NOISE ALTAR
“Organic Vapor” C30 (self-released)





What do you worship? If you’re like me, you worship the almighty Audio at the Cosmic Church of Experimental Sound, based, exactly where you’d expect, in Greenville, South Carolina. There, I lay my burdens down at the Noise Altar, surrendering the sins of The Great Deceiver, Rock and Roll, to a higher power. I am cleansed of those wicked, rhythmic transgressions. I am redeemed by the blood of sound art.

Indeed, Noise Altar is an experimentalist’s dream, trafficking in all sorts of pleasurable sonics and coming across just as organic as the title of this tape would suggest. There are synthesizer blursts, found-sound loop patterns, and cut-up instrumentation, all stitched together into two 15-minute sides of bliss. I like what Noise Altar says about itself: “minimal, expansive, quirky, mechanical, warm.” I agree wholeheartedly, especially in the warmth exuded through these passages. They’re not ambient, they don’t drift – they’re incredibly active and constantly changing, but they feel as benevolent as New Age music can get without sounding New Age in the slightest. Nice trick, there.

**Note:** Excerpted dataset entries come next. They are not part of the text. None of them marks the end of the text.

Relaxed surfaces of AuO4Y2K (P-3m1)

Miller indices refer to the conventional cell with roughly a = 3.5 Å, c = 12.1 Å. A slab's termination, or an adsorbate's site, needn't be the most stable one. Unless it was free, the lattice is the bulk crystal's, which may come from another functional.

A (0001) slab (2 Au, 2 K, 8 O and 4 Y atoms), relaxed in r2SCAN:
16
Lattice="3.5009 0 0 0 6.0638 0 0 0 27.8" pbc="T T F"
K 0 0.261 8.093
O 1.75 5.204 9.64
O 0 1.953 9.879
Y 0 4.05 10.689
Y 1.75 1.046 11.062
O 1.75 3.166 11.827
O 0 5.966 11.934
Au 1.75 3.162 13.849
Au 0 5.934 13.951
O 1.75 3.129 15.866
O 0 5.93 15.973
Y 0 1.986 16.738
Y 1.75 5.046 17.111
O 1.75 1.079 17.921
O 0 3.891 18.16
K 1.75 2.771 19.707

A (0001) slab (1 Au, 1 K, 4 O and 2 Y atoms), relaxed in r2SCAN with the first 3 atoms held:
8
Lattice="3.5009 0 0 -1.7505 3.0319 0 0 0 25.8617" pbc="T T F"
Y 1.75 1.011 10.867
O 0 0 11.877
Au 0 0 13.9
K 0 0 7.866
O 0 2.021 9.602
O 0 0 15.85
Y 0 2.021 17.107
O 1.75 1.011 17.907

A (01-12) slab (4 Au, 4 K, 16 O and 8 Y atoms), relaxed in r2SCAN:
32
Lattice="3.5009 0 0 0 13.6597 0 0 0 25.5066" pbc="T T F"
O 0 1.875 7.918
K 1.75 6.785 8.432
Y 1.75 3.047 8.475
Au 0 0.026 8.708
O 0 4.623 8.737
O 0 8.952 8.885
Y 1.75 10.294 9.177
O 0 11.78 9.422
O 1.75 3.222 10.645
Y 0 4.64 11.003
Au 1.75 1.37 11.444
O 1.75 10.371 11.361
O 1.75 6.047 11.465
K 0 8.147 11.462
Y 0 11.887 11.701
O 1.75 13.175 12.23
O 0 4.522 13.277
Y 1.75 5.81 13.806
K 1.75 9.551 14.045
O 0 11.65 14.041
Au 0 2.667 14.062
O 0 7.327 14.146
Y 1.75 13.057 14.504
O 0 0.816 14.862
O 1.75 5.918 16.085
Y 0 7.404 16.33
O 1.75 8.745 16.621
Au 1.75 4.012 16.798
O 1.75 13.074 16.77
Y 0 0.991 17.031
K 0 10.912 17.075
O 1.75 2.163 17.589

A (01-13) slab (10 Au, 10 K, 40 O and 20 Y atoms), relaxed in r2SCAN:
80
Lattice="7.0019 0 0 -1.7505 15.2496 0 0 0 27.7277" pbc="T T F"
K 0 4.293 7.336
O 0.059 15.058 7.839
O 3.441 15.058 7.838
Y 3.501 1.18 8.133
O 1.65 2.591 8.193
O 5.351 2.591 8.192
Y 0 0.927 8.354
Au 0.043 13.442 9.016
Au 3.457 13.442 9.015
K 1.778 6.754 10.13
K 5.225 6.758 10.129
O -0.003 8.898 10.062
O 3.504 8.903 10.078
Y 1.75 10.276 10.148
Y 5.252 10.287 10.143
O 0.007 11.763 10.154
O 3.494 11.762 10.152
O 3.501 1.687 10.262
O -0.001 1.705 10.408
Y 1.757 3.153 10.369
Y 5.244 3.154 10.368
O 0 4.656 10.493
O 3.501 4.638 10.594
Au 0 0.057 11.546
Au 3.501 0.053 11.457
O 1.75 10.708 12.292
O 5.252 10.71 12.285
Y 0.005 12.273 12.374
Y 3.496 12.273 12.373
O 1.74 3.436 12.641
O 5.262 3.436 12.641
O 5.251 13.621 12.638
O 1.751 13.657 12.635
K -0.002 8.487 12.723
K 3.503 8.487 12.733
Y 0 4.859 12.849
Y 3.501 4.844 12.86
O 1.745 6.376 13.032
O 5.256 6.375 13.033
Au 1.75 1.808 13.864
Au 5.251 1.808 13.864
O 0.005 12.491 14.696
O 3.496 12.491 14.694
Y 1.751 14.008 14.879
Y 5.251 14.022 14.868
K 1.752 10.38 15.005
K 5.25 10.38 14.994
O 1.761 0.18 15.087
O 5.241 0.181 15.087
O 0 5.21 15.092
O 3.501 5.245 15.089
Y 1.746 6.593 15.353
Y 5.256 6.593 15.355
O 0.001 8.158 15.435
O 3.5 8.156 15.442
Au 3.501 3.56 16.182
Au 0 3.563 16.271
O 5.252 14.228 17.134
O 1.75 14.21 17.235
O 3.501 1.912 17.32
Y 1.744 0.464 17.359
Y 5.259 0.463 17.36
O 0 1.93 17.466
O 1.743 7.104 17.573
O 5.259 7.104 17.576
Y 0 8.59 17.58
Y 3.501 8.579 17.585
K -0.028 12.113 17.598
K 3.528 12.108 17.598
O 1.753 9.968 17.665
O 5.249 9.963 17.65
Au 1.707 5.424 18.712
Au 5.295 5.424 18.713
Y 3.501 2.69 19.374
O 1.851 1.026 19.535
O 5.151 1.025 19.535
Y 0 2.437 19.595
O 1.691 3.809 19.888
O 5.311 3.808 19.889
K 1.75 14.573 20.392

A (01-11) slab (8 Au, 8 K, 32 O and 16 Y atoms), relaxed in r2SCAN:
64
Lattice="7.0019 0 0 -1.7505 12.6099 0 0 0 27.3318" pbc="T T F"
K 0.001 6.57 7.259
O 1.663 8.193 8.394
O 5.34 8.192 8.395
O -0.002 2.031 8.759
O 3.503 2.022 8.755
Y 3.501 9.244 9.01
Y 0 9.452 9.067
Au 3.537 0.078 9.269
Au 6.966 0.083 9.267
Y 1.757 2.962 9.661
Y 5.245 2.974 9.662
O 1.824 10.711 9.7
O 5.179 10.714 9.697
O 0.001 4.47 10.211
O 3.5 4.42 10.281
K 1.769 6.563 10.521
K 5.234 6.567 10.526
O -0.001 8.842 11.183
O 3.502 8.768 11.173
O 1.735 2.685 11.825
O 5.267 2.682 11.824
Y 1.764 10.164 11.89
Y 5.238 10.167 11.888
Au 1.742 0.711 12.237
Au 5.26 0.709 12.251
Y 0 4.009 12.467
Y 3.501 3.971 12.49
O 0.001 11.349 12.638
O 3.501 11.348 12.676
O 1.751 5.299 13.19
O 5.251 5.298 13.19
K 0 7.411 13.662
K 3.501 7.385 13.67
O 1.75 9.498 14.142
O 5.252 9.498 14.142
O 0 3.449 14.656
O 3.5 3.448 14.694
Y 0 10.825 14.842
Y 3.501 10.788 14.865
Au -0.009 1.478 15.081
Au 3.509 1.476 15.094
Y 1.737 4.632 15.442
Y 5.264 4.63 15.443
O 1.766 12.112 15.507
O 5.236 12.115 15.508
O 3.502 5.955 16.149
O -0.001 6.029 16.159
K 1.732 8.234 16.811
K 5.269 8.229 16.806
O 3.5 10.327 17.12
O 0.001 10.377 17.051
O 1.677 4.086 17.632
O 5.324 4.082 17.635
Y 1.744 11.835 17.67
Y 5.258 11.823 17.67
Au 1.714 2.109 18.063
Au 5.287 2.104 18.065
Y 3.501 5.345 18.265
Y -0.001 5.552 18.322
O 1.749 0.165 18.577
O 5.253 0.156 18.573
O 1.838 6.604 18.938
O 5.162 6.604 18.937
K 3.5 8.227 20.072
Relaxed structures: P-3m1 Ag2F(10-10) on Fm-3m Co2FeAl(100)

2 cells of Ag2F(10-10) on 2 of Co2FeAl(100), with [1-210] along [001]; the film is strained by −1.2% and −5.0% in the plane and +4.2% along its normal. The learned potential PET-MAD placed the film on the substrate, for up to three pairs of terminations. DFT then relaxed up to 6 Å on each side of the interface, with the rest of the substrate held and the rest of the film rigid, and the same atoms of each slab alone.

The interface (20 Ag, 10 Al, 20 Co, 10 F and 10 Fe atoms), relaxed in r2SCAN+rVV10:
70
Lattice="3.9907 3.9907 0 -3.9907 3.9907 0 0 0 40.32" pbc="T T F"
Co 0 1.995 6.79
Co -1.995 3.991 6.79
Co 1.995 3.991 6.79
Co 0 5.986 6.79
Fe 0 0 8.201
Al -1.995 1.995 8.201
Al 1.995 1.995 8.201
Fe 0 3.991 8.201
Co 0 1.995 9.612
Co -1.995 3.991 9.612
Co 1.995 3.991 9.612
Co 0 5.986 9.612
Al 0 0 11.023
Fe -1.995 1.995 11.023
Fe 1.995 1.995 11.023
Al 0 3.991 11.023
Co 0 1.995 12.434
Co -1.995 3.991 12.434
Co 1.995 3.991 12.434
Co 0 5.986 12.434
Fe 0 0 13.845
Al -1.995 1.995 13.845
Al 1.995 1.995 13.845
Fe 0 3.991 13.845
Co 0 1.995 15.263
Co -1.997 3.992 15.266
Co 1.995 3.991 15.263
Co -0.001 5.987 15.266
Al -0.018 0.017 16.656
Fe -1.986 1.986 16.657
Fe 1.983 2.008 16.66
Al 0.015 3.975 16.651
Co -1.992 3.99 18.056
Co 0 5.983 18.056
Co -0.005 2 18.191
Co 1.99 3.995 18.191
Fe -3.967 3.967 19.416
Fe -0.031 4.022 19.432
Al -2.076 2.076 19.575
Al -1.921 5.912 19.561
F -1.159 5.151 21.016
F 1.09 6.888 20.977
Ag 0.018 1.969 21.322
Ag 2.021 3.973 21.322
Ag -1.502 3.507 23.071
Ag 0.48 5.49 23.07
Ag 1.115 2.873 23.793
Ag 3.117 4.861 23.785
F -2.65 4.648 24.801
F -0.662 6.636 24.801
Ag -0.374 4.362 25.675
Ag 1.621 6.357 25.664
Ag 0.174 1.811 26.585
Ag 2.171 3.808 26.585
F -1.568 5.536 27.488
F 0.427 7.532 27.488
Ag -1.327 3.344 28.367
Ag 0.668 5.339 28.367
Ag -0.756 0.771 29.275
Ag 1.24 2.766 29.275
F -2.676 4.694 30.451
F -0.681 6.69 30.451
Ag -2.332 2.34 30.897
Ag -0.337 4.335 30.897
Ag 0.075 1.924 32.246
Ag 2.07 3.919 32.246
Ag -1.685 3.682 33.293
Ag 0.311 5.678 33.293
F -3.952 3.959 33.545
F -1.956 5.955 33.545

The strained slab of P-3m1 Ag2F(10-10) alone (20 Ag and 10 F atoms), relaxed in r2SCAN+rVV10:
30
Lattice="3.9907 3.9907 0 -3.9907 3.9907 0 0 0 25.6" pbc="T T F"
F -1.22 5.198 6.728
F 0.774 7.191 6.728
Ag 0.501 1.481 7.01
Ag 2.493 3.479 7.01
Ag -1.258 3.239 8.029
Ag 0.736 5.236 8.035
Ag 1.148 2.828 9.388
Ag 3.145 4.823 9.388
F -2.48 4.464 9.855
F -0.487 6.461 9.86
Ag -0.406 4.388 10.998
Ag 1.59 6.383 10.997
Ag 0.146 1.835 11.934
Ag 2.141 3.83 11.934
F -1.616 5.579 12.826
F 0.38 7.574 12.826
Ag -1.375 3.386 13.706
Ag 0.621 5.381 13.706
Ag -0.803 0.813 14.614
Ag 1.192 2.808 14.614
F -2.724 4.736 15.789
F -0.729 6.732 15.789
Ag -2.38 2.382 16.236
Ag -0.385 4.378 16.236
Ag 0.027 1.966 17.584
Ag 2.023 3.961 17.584
Ag -1.732 3.725 18.632
Ag 0.263 5.72 18.632
F -0.009 0.011 18.883
F 1.987 2.006 18.883

The interface (20 Ag, 10 Al, 20 Co, 10 F and 10 Fe atoms), relaxed in r2SCAN+rVV10:
70
Lattice="3.9907 3.9907 0 -3.9907 3.9907 0 0 0 40.32" pbc="T T F"
Al 0 0 6.884
Fe -1.995 1.995 6.884
Fe 1.995 1.995 6.884
Al 0 3.991 6.884
Co 0 1.995 8.295
Co -1.995 3.991 8.295
Co 1.995 3.991 8.295
Co 0 5.986 8.295
Fe 0 0 9.706
Al -1.995 1.995 9.706
Al 1.995 1.995 9.706
Fe 0 3.991 9.706
Co 0 1.995 11.117
Co -1.995 3.991 11.117
Co 1.995 3.991 11.117
Co 0 5.986 11.117
Al 0 0 12.528
Fe -1.995 1.995 12.528
Fe 1.995 1.995 12.528
Al 0 3.991 12.528
Co 0 1.995 13.939
Co -1.995 3.991 13.939
Co 1.995 3.991 13.939
Co 0 5.986 13.939
Al -1.996 1.996 15.345
Al 1.992 1.998 15.337
Fe -3.989 3.989 15.344
Fe 0.002 3.989 15.347
Co 0.015 1.967 16.771
Co -2.01 4.014 16.774
Co 2.024 3.975 16.77
Co -0.023 6.001 16.774
Al 0.033 3.957 18.086
Fe 1.974 6.005 18.091
Al -3.961 3.966 18.246
Fe 1.996 1.997 18.252
Co -0.233 2.017 19.621
Co 1.985 4.211 19.61
Co -1.767 3.936 19.666
Co 0.06 5.745 19.676
Ag 1.854 2.134 21.225
Ag -3.969 3.971 21.25
F -1.525 3.541 21.608
F 0.429 5.519 21.625
Ag 2.488 5.483 22.865
Ag 0.439 3.544 23.005
Ag -2.956 4.949 23.8
Ag -0.964 6.941 23.801
F 1.3 6.676 24.582
F -0.73 4.715 24.699
Ag -0.474 2.452 25.604
Ag 1.534 4.461 25.604
Ag -1.918 5.899 26.528
Ag 0.093 7.879 26.503
F -1.665 3.637 27.412
F 0.33 5.632 27.412
Ag -1.424 1.444 28.291
Ag 0.571 3.44 28.291
Ag -2.848 4.858 29.199
Ag -0.853 6.853 29.199
F -2.773 2.795 30.374
F -0.778 4.79 30.374
Ag -0.434 2.436 30.821
Ag 1.561 4.431 30.821
Ag -0.022 0.025 32.169
Ag 1.973 2.02 32.169
Ag -1.782 1.783 33.217
Ag 0.214 3.778 33.217
F -2.054 4.056 33.468
F -0.058 6.051 33.468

Maybe we don’t need all that religious imagery after all, and we can just enjoy Organic Vapor for what it portends to be: an elegant, exploratory experience of natural musical creation, stripped of pretense and vainglory, wafting through your ear canals. Either that or we’ll have to start sacrificing stuff again. At the foot of the Noise Altar. Where’s my sacramental blade? I’m gonna gut a transistor radio and record the sound in the name of Audio.